I’ll Never Turn Back No More is a touching statement of optimism and determination. The mood and the minor mode seem to identify this as a “Crucifixion Spiritual.”  Jesus has gone back to Heaven but the  believers will not recant what he has taught. They will pursue his path with renewed determination until they again see Jesus’ face for his track is plainly visible. The obbligato in the final chorus is an essential element  in many of Johnson’s arrangements and sometimes reflects ecstatic expressions of individual congregants and at other times, simply the importance of solo or lead voices in enhancing the choral texture.

 

Honor! Honor! This joyous Spiritual is a Ceremonial Spiritual about the Sacrament of Baptism.  All the elements are present: the candle, the water, the children, prayer and the baptismal act. Johnson’s artful treatment of this traditional melody organizes it into a typical 3-part form with the joyous and rapid sections at the beginning and the end, and with the slow and prayerful section in the middle. He also published a solo arrangement  of this work that is even more popular than the choral arrangement.

 

Lord, I Don’t Feel Noways Tired is a perfect example of the "Call and Response" Spiritual. The soloist lines out the call: "I am seeking for a city," and the choir or congregation follows with the response: "Hallelujah." Once again, the text focuses on seeking for Heaven and for a better day.  The subjects affirm their endurance  with the words “Oh Lord I Don’t Feel Noways Tired” despite the travails of their earthly existence. They are confident in their faith and salvation so they can actually shout "Glory" when Christ returns and the world is on  fire.

 

Undine Smith Moore (1904 – 1989) was born in Jarratt, Virginia. At the age of four, her parents moved to Petersburg which remained her home until her death. She earned degrees from Virginia State College, the Juilliard School and a Master’s from Columbia University. She joined the faculty at Virginia State as a teacher of Theory, Piano and Organ in 1927 and continued to teach there until 1972. Known as the Dean of African American women composers, Professor Moore wrote more than 100 works of which about one quarter were published.

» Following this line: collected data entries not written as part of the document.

PBE+U gives CaFeGeO₄ in Pnma, orthorhombic a mean atomic volume of 13.6 Å³ per atom.
HSE03 predicts that WV₃O₈ in Cmmm, orthorhombic has a net spin moment of 0.42 μB per atom.
PBE gives SiGe in Pmm2 (+3% biaxial strain in the (001) plane, other dimensions held) (remark: doubtful: the gap is so narrow that the bands may be inverted) a hole effective mass (harmonic mean over directions) of 0.102 mₑ.
LDA predicts that AlVGe₂ in R3m, rhombohedral (P = 5 GPa) has a mean atomic volume of 16.5 Å³ per atom.
PBEsol predicts that MgPb₃ in Pm3̄m, cubic has an average vF of 7.595 10⁵ m/s, a Hill-averaged shear modulus GH of 12.20 GPa, an isotropic Young's modulus in the Voigt–Reuss–Hill (VRH) scheme of 33.62 GPa, an elastic stiffness coefficient c11 of 55.93 GPa, an elastic stiffness coefficient c12 of 41.04 GPa and an elastic stiffness coefficient c44 of 16.98 GPa.
PBE predicts that LiPO₂ in R3̄m, rhombohedral has a ρ of 2.938 g cm⁻³, a mean nearest-neighbor separation of 2.129 Å, an a of 3.036 Å, a unit cell dimension c of 14.85 Å and an average nearest-neighbor distance at the 6-coordinate P site of 2.112 Å.
rigid-ion Morse (force field) predicts that magnesium oxide in Pm3̄n, cubic (under biaxial strain of -1% in the (001) plane) has a mean atomic volume of 14.8 Å³ per atom. As measured, unstrained MgO (Fm-3m) has a volume of 9.31 Å³/atom (296 K, diffraction).
PBEsol gives Ge₂CoZnS₄ in P4/mmm, tetragonal a mean atomic volume of 21.7 Å³ per atom.
PET-OMat-S (machine-learned potential) gives HfZrAs₃Se in P4mm, tetragonal (under biaxial strain of +1% in the (110) plane) an E_strain of 2.909 meV atom⁻¹ and an average in-plane stress (σxx + σyy)/2 (tensile > 0) of 2.352 GPa.
r²SCAN gives NiAs-type manganese selenide in P6₃/mmc, hexagonal (remark: doubtful: the differences between the cells may be largely numerical noise or rounding) a frequency of the lowest Γ-point optical mode (negative values denote imaginary frequencies) of 70.52 cm-1.
PBEsol gives Zr3Ag in Pm-3m (-1.5% biaxial strain in the (001) plane) (remark: without LO-TO splitting) a highest-frequency Γ mode without LO–TO splitting of 201 cm-1.
PBE gives ZrCrCo₂ in P6₃mc, hexagonal a mean atomic volume of 13.7 Å³ per atom.
PBE predicts that DyFe10Si2 in Immm has an a of 4.731 Å, a lattice constant b of 8.292 Å and a unit cell dimension c of 8.343 Å.
PBE predicts that a two-dimensional (2D) nanosheet of SnPtS₄ (strained +1% along both in-plane axes) has an E_strain of 2.186 meV atom⁻¹ and a mean in-plane stress (σxx + σyy)/2 (negative in compression) of 0.949 N/m.
PBE gives Fe₂Pt₃Ni₃ in P4mm, tetragonal (remark: doubtful: it includes the strain energy of another functional's geometry) an E_form of -0.14 eV/atom.
r²SCAN gives TiPtSi in Pnma, orthorhombic (under biaxial strain of -0.8% in the (001) plane) a mean atomic volume of 14.6 Å³ per atom.
rSCAN gives tetragonal cesium superoxide (P = 2 GPa) a N(E) within ~0.2 eV of EF of 2.179 states/eV per atom and an average vF of 1.033 10⁵ m/s.
PBE predicts that Ce₃Ga in Pm3̄m, cubic (P = 1.5 GPa) has a N(E) within ~0.2 eV of EF of 2.860 states/eV per atom and an average vF of 1.232 10⁵ m/s.
MACE-MPA-0 (machine-learned potential) predicts that Pt₄SiGe₃ in Pm, monoclinic (remark: without LO-TO splitting) has a highest-frequency Γ mode without LO–TO splitting of 338 cm-1.
HSE06@PBE gives Ga₄SeS₃ in Pm, monoclinic a theoretical band gap Eg of 2.58 eV.
PBE+D3(BJ) gives InAlPSb in P3m1 a bulk modulus B0 of 58 GPa.
PBEsol gives arsenopyrite (iron arsenic sulfide) (applied [100]–[010] shear of +6.75%) an E_strain of 27.81 meV atom⁻¹ and a shear stress σs of 9.421 GPa.
PBE predicts that silicon diselenide in P4₂/mnm, tetragonal has an E_form of -0.06 eV/atom. As measured, SiSe2 (Ibam) has a formation enthalpy of -180 kJ/mol, or -0.61 eV/atom (298 K, thermochemical tables).
PBEsol gives Pb₂BiTaO₆ in Amm2, orthorhombic (under biaxial strain of -1.5% in the (100) plane) an E_strain of 2.668 meV atom⁻¹ and an average in-plane stress (σxx + σyy)/2 (tensile > 0) of -1.493 GPa.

Her Cantata, “Scenes from the Life of a Martyr,” commemorating the life and death of Martin Luther King, Jr. received many performances across America.  Of her many arrangements of Spirituals, “Daniel, Daniel, Servant of the Lord” is the most popular. The arrangement recounts the story of Daniel in the lion’s den, always from the viewpoint of either the narrator or the king. If the traditional melody evolved during slavery, it would be a personal reflection of a Gospel story brought from the church service and related to others who could not attend. While it does not have the personal manifestations of faith and optimism of the previous Spirituals, the elements may be assumed: the faith of Daniel to spend the night in the lion’s den -- and the power of God to send Angels down to lock the lion’s jaws. As the work lacks essential sacredness, it is far more suitable for concert than for worship.